But only one, Co-op, has actually failed the test of what would happen if there were an economic crisis in the UK.
The bank, which faced its own crisis in 2012 when its efforts to buy 600 Lloyds Bank branches collapsed, has been told to cut its balance sheet by selling assets.
For Lloyds and RBS the results of the stress tests were tough but not as gloomy.
Although the Bank of England said that both "remain susceptible to a severe economic downturn", they were already taking action to strengthen their businesses.
The Bank has not demanded that either bank submit a revised capital plan, unlike Co-op.
The overall message of the stress test is that banks and building societies are stronger than they were in 2013 when the last test was taken.
And certainly much better than in the crisis of 2008.
Five other firms - HSBC, Barclays, Nationwide, Santander and Standard Chartered - passed the stress test.
The Bank did say that many banks faced "misconduct risk" in the future - the huge fines for issues such as the manipulation of the foreign exchange market and the mis-selling of Payment Protection Insurance (PPI).
The Bank war-gamed a scenario where the UK economy would face a crisis not seen since World War One.
Under the test, house prices would collapse by 35%, unemployment would surge by 12%, interest and inflation rates would rise and financial markets would collapse by 30%.
That would put banks' and building societies' businesses under pressure and leave them with losses of £13bn.
Lloyds and RBS, with a large amount of mortgage lending, would be particularly exposed.
Mark Carney, the governor of the Bank of England, said: "This was a demanding test.

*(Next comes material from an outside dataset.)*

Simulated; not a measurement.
{"formula": "CuRuO3", "space_group": "Im-3", "property": "magnetic ground state among collinear orders", "method": {"name": "r²SCAN+U (U = 3 eV on Cu)", "program": "dft", "known_error": "It can choose the wrong order, or give one to a crystal that really has none, and on three antiferromagnets of divalent Cu in our tests, r²SCAN with a U made the strongest coupling 1.3 to 1.9 times the measured one. Its competing phases and elements may have used any of our builds. Put on one zero, their energies agreed within 0.13 meV per atom in nine of ten, but about one magnetic run in fifty ended in another state."}, "notes": ["The moments are spins alone, and a site's is that within a sphere whose radius is about 0.4 of its atom's shortest bond. That holds only a third to three quarters of a 4d or 5d ion's spin.", "A label such as Cu1 counts that element's sites, in the structure's order."], "caution": "Some of these results are doubtful; see the notes after them.", "structure": {"cell": {"a": 7.389}, "sites": [["Cu", "2a", 0, 0, 0], ["Cu", "6b", 0, 0.5, 0.5], ["Ru", "8c", 0.25, 0.25, 0.25], ["O", "24g", 0, 0.1769, 0.3094]], "relaxed_in": "r²SCAN+U (U = 3 eV on Cu)", "starting_structure": "a calculated one from the Open Quantum Materials Database"}, "values": {"magnetic_order": "ferrimagnetic", "kind_of_order_is_decided_in_this_method": true, "net_moment_μB_per_formula_unit": 1.5, "magnetisation_T": 0.35, "site_moments_μB": {"Cu1": 0.06, "Cu2": -0.53, "Ru": 1.11, "O": 0.13}, "spin_polarisation_at_fermi_level_percent": -100, "whole_band_gap_of_the_insulating_spin_eV": 1.0, "list_of_orders": [{"order": "the ground state's order (spins opposed in all of the Cu2–Ru pairs at 3.20 Å, none of the Cu2–Cu2 pairs at 3.69 Å and none of the Ru–Ru pairs at 3.69 Å)", "energy_meV_per_magnetic_atom": 0}, {"order": "spins opposed in half of the Cu2–Ru pairs at 3.20 Å, all of the Cu2–Cu2 pairs at 3.69 Å and 1/3 of the Ru–Ru pairs at 3.69 Å", "energy_meV_per_magnetic_atom": 46}, {"order": "spins opposed in 1/3 of the Cu2–Ru pairs at 3.20 Å, 2/3 of the Cu2–Cu2 pairs at 3.69 Å and none of the Ru–Ru pairs at 3.69 Å", "energy_meV_per_magnetic_atom": 49}]}, "ground_state": {"method": "r²SCAN+U", "program": "dft", "energy_above_hull_meV_per_atom": 89}, "notes_on_the_results": {"notes": ["By their coarse meshes of k-points, the list's energies can be several meV off.", "The polarisation is averaged over about 0.1 eV, and is negative since it favours the minority spin.", "Spins are opposed in all of the Cu2–Ru pairs at 3.20 Å and in none of the Cu2–Cu2 pairs at 3.69 Å.", "This is the lowest state found from 13 collinear starts. The list's distances and energies, per magnetic atom, are from rougher runs with fewer k-points, on the structure relaxed from parallel spins. Some spins of a parallel start turned over by themselves, so there is no relaxed parallel state to compare with. One of the rougher runs did end with its spins parallel, at +90 on the list's scale. The list leaves out further states, from +51 up. The atoms that count as magnetic here are 3/4 of the Cu and all of the Ru.", "The electrons with a U may settle in several states, and this is the lowest that a search found in this cell.", "It is a half-metal, with its gap in the majority spin.", "The crystal comes out as a metal with its U, which suits insulators: a U favours moments, and an order of charges or orbitals that would open a gap can be missed.", "The ground state leaves out spin–orbit coupling, which is strong on Ru, and can change or remove the moments, and with them the order and any gap."]}}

"The results show that the core of the banking system is significantly more resilient [and] that it has strength to continue to serve the real economy even in a severe stress."
The Bank has made it clear that its doomsday scenario is not something that it thinks is likely to happen at the moment.
It is an attempt to replicate the bad news piled upon bad news such as occurred in 2008.
And given that the present risks in the economy include a collapse in the oil price and possible deflation in the eurozone, some argue that the Bank is testing the wrong thing.
The Financial Stability Report, also published by the Bank today, does warn that the global economic outlook has weakened since June.
The report admits that geo-political risk and weak global growth could "affect the outlook for financial stability".
And debt levels for consumers in the UK mortgage market "remain high".
That given, the economic headwinds are still considerable.
Banks and building societies will have to keep strengthening their balance sheets to be able to withstand them.